• Work task: Look over the material for the string "biaxial". Copy every line where it turns up.

• Material for the task:
--

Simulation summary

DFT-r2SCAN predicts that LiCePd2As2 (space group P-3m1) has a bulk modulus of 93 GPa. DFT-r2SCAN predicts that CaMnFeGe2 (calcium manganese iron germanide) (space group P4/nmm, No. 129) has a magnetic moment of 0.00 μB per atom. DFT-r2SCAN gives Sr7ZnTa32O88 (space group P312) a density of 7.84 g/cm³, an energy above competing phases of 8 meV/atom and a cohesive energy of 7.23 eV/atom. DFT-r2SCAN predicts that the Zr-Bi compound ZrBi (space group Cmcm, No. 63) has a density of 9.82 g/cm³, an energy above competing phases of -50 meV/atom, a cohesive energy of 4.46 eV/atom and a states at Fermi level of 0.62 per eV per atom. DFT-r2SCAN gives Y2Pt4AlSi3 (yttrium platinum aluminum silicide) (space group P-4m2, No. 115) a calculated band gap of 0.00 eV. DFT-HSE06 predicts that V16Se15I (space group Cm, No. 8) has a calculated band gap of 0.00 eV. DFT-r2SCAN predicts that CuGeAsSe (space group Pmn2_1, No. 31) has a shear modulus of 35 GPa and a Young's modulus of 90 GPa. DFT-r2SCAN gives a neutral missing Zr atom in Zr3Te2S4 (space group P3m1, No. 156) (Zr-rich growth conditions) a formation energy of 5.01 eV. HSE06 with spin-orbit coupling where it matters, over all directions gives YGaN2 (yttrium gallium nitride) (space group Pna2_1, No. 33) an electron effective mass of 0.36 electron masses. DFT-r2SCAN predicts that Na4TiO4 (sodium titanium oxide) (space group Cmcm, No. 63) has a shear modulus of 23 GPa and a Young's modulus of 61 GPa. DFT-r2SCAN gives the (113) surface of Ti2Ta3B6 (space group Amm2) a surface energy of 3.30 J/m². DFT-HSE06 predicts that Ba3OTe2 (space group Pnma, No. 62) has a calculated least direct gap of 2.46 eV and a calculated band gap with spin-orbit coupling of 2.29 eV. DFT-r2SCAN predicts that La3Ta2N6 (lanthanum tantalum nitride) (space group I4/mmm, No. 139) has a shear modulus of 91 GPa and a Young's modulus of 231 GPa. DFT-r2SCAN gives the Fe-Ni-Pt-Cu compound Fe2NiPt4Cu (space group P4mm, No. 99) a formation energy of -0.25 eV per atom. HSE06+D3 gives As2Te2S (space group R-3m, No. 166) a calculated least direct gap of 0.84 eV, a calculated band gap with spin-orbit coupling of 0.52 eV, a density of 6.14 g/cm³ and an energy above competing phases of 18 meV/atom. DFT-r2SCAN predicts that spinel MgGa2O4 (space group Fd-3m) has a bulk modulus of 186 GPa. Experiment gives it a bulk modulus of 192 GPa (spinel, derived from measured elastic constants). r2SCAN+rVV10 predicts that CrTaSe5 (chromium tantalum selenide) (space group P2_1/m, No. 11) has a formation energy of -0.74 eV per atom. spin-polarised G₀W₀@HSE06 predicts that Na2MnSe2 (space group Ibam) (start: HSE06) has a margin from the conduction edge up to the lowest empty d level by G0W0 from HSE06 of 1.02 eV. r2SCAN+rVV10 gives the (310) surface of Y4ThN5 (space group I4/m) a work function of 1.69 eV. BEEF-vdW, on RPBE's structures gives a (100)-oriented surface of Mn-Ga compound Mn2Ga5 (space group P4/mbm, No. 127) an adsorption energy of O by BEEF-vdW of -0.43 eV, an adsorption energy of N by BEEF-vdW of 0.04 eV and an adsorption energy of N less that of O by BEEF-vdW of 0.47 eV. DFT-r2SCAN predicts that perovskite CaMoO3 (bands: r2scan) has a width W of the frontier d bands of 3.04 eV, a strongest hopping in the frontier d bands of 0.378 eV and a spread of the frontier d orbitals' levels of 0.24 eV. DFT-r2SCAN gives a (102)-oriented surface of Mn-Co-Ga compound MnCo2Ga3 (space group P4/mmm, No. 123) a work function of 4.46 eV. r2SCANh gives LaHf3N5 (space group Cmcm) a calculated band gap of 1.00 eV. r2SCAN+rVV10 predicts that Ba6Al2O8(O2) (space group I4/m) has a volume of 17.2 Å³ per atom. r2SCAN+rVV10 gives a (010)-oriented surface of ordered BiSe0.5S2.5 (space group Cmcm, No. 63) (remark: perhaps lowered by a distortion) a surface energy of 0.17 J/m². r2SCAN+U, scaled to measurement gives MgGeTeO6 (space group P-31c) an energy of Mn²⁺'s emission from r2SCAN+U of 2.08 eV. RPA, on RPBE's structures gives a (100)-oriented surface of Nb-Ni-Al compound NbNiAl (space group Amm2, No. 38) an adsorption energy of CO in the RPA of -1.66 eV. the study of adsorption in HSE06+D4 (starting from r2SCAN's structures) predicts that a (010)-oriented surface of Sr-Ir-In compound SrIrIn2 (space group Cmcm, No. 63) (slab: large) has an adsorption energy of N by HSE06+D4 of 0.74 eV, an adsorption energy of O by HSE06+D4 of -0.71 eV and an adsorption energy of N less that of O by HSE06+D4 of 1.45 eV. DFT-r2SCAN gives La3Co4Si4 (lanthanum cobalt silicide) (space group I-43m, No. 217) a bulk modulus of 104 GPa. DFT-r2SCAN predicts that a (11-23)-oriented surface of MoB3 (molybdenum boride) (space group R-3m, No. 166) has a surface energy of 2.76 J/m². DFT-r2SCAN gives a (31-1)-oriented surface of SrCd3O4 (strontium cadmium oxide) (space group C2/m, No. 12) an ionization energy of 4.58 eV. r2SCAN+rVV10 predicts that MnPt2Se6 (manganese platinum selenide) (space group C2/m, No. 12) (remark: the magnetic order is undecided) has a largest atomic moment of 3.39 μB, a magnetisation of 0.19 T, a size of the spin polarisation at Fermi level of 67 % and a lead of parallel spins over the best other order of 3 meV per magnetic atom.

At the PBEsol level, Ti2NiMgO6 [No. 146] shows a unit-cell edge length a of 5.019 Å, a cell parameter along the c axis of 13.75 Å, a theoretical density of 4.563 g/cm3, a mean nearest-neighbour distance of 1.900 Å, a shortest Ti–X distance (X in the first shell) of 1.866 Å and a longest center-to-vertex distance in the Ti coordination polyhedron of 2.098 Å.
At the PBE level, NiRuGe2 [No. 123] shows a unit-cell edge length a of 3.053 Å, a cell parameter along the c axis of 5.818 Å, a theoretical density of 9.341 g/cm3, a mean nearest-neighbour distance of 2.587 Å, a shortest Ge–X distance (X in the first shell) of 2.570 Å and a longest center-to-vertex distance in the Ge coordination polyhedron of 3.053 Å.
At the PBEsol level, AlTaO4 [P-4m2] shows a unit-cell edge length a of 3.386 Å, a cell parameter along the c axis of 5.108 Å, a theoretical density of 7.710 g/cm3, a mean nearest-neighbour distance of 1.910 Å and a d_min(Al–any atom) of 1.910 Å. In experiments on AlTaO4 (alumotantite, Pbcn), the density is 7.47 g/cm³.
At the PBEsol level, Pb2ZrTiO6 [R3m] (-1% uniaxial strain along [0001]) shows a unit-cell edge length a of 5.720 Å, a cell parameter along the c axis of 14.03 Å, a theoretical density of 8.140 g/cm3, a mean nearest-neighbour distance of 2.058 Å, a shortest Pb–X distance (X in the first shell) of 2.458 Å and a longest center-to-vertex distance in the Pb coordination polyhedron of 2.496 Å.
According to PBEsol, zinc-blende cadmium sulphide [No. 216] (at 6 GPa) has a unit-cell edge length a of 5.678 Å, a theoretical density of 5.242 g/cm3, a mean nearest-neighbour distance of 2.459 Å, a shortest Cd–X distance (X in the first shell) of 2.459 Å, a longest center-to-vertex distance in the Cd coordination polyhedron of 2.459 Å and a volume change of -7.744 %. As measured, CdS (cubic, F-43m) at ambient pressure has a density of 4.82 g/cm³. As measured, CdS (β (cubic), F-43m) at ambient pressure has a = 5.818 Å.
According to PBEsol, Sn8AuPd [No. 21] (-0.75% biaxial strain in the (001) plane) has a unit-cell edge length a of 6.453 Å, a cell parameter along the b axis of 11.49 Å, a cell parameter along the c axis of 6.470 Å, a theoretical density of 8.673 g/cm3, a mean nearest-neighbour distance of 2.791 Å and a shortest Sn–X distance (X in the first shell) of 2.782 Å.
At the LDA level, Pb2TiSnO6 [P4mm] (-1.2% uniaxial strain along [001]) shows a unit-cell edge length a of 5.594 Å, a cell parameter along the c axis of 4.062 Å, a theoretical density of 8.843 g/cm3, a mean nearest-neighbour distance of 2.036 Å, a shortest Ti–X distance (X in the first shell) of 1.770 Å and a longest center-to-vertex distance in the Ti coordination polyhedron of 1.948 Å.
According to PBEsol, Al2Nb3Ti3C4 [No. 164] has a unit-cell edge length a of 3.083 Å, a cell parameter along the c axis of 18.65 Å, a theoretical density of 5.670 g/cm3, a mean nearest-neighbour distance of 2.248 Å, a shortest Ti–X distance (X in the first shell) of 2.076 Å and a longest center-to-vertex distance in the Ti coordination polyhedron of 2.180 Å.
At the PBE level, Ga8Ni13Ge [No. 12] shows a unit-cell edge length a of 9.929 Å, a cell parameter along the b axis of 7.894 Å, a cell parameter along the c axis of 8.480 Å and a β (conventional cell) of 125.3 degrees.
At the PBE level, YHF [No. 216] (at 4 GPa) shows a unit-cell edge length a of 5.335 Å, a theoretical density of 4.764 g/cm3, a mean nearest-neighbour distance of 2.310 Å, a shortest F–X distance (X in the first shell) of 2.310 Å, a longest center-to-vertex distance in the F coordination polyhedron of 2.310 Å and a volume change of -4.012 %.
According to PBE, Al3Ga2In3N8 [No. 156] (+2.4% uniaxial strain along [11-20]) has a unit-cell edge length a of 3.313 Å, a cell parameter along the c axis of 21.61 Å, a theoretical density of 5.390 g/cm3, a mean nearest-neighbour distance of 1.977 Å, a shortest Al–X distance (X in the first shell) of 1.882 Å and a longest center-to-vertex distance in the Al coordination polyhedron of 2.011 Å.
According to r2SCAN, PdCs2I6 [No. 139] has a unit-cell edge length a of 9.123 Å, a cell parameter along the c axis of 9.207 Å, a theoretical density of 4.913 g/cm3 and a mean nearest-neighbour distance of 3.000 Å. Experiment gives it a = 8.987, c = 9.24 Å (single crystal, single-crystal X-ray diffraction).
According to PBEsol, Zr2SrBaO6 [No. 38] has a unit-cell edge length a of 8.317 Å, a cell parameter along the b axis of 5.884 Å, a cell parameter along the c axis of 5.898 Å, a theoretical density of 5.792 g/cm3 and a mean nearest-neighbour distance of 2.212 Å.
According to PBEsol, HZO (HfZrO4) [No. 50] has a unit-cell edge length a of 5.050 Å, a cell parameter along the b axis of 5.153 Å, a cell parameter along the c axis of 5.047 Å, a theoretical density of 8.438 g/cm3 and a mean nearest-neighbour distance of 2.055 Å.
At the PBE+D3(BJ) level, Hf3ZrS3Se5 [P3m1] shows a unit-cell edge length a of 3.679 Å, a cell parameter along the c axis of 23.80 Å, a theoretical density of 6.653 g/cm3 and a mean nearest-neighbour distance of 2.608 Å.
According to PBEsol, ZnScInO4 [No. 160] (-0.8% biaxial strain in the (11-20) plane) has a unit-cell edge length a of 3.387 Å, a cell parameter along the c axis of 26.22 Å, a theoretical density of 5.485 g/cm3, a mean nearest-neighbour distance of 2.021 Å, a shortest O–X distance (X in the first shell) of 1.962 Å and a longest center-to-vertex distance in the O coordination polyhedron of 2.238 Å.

--

• Task result:
According to PBEsol, Sn8AuPd [No. 21] (-0.75% biaxial strain in the (001) plane) has a unit-cell edge length a of 6.453 Å, a cell parameter along the b axis of 11.49 Å, a cell parameter along the c axis of 6.470 Å, a theoretical density of 8.673 g/cm3, a mean nearest-neighbour distance of 2.791 Å and a shortest Sn–X distance (X in the first shell) of 2.782 Å.
According to PBEsol, ZnScInO4 [No. 160] (-0.8% biaxial strain in the (11-20) plane) has a unit-cell edge length a of 3.387 Å, a cell parameter along the c axis of 26.22 Å, a theoretical density of 5.485 g/cm3, a mean nearest-neighbour distance of 2.021 Å, a shortest O–X distance (X in the first shell) of 1.962 Å and a longest center-to-vertex distance in the O coordination polyhedron of 2.238 Å.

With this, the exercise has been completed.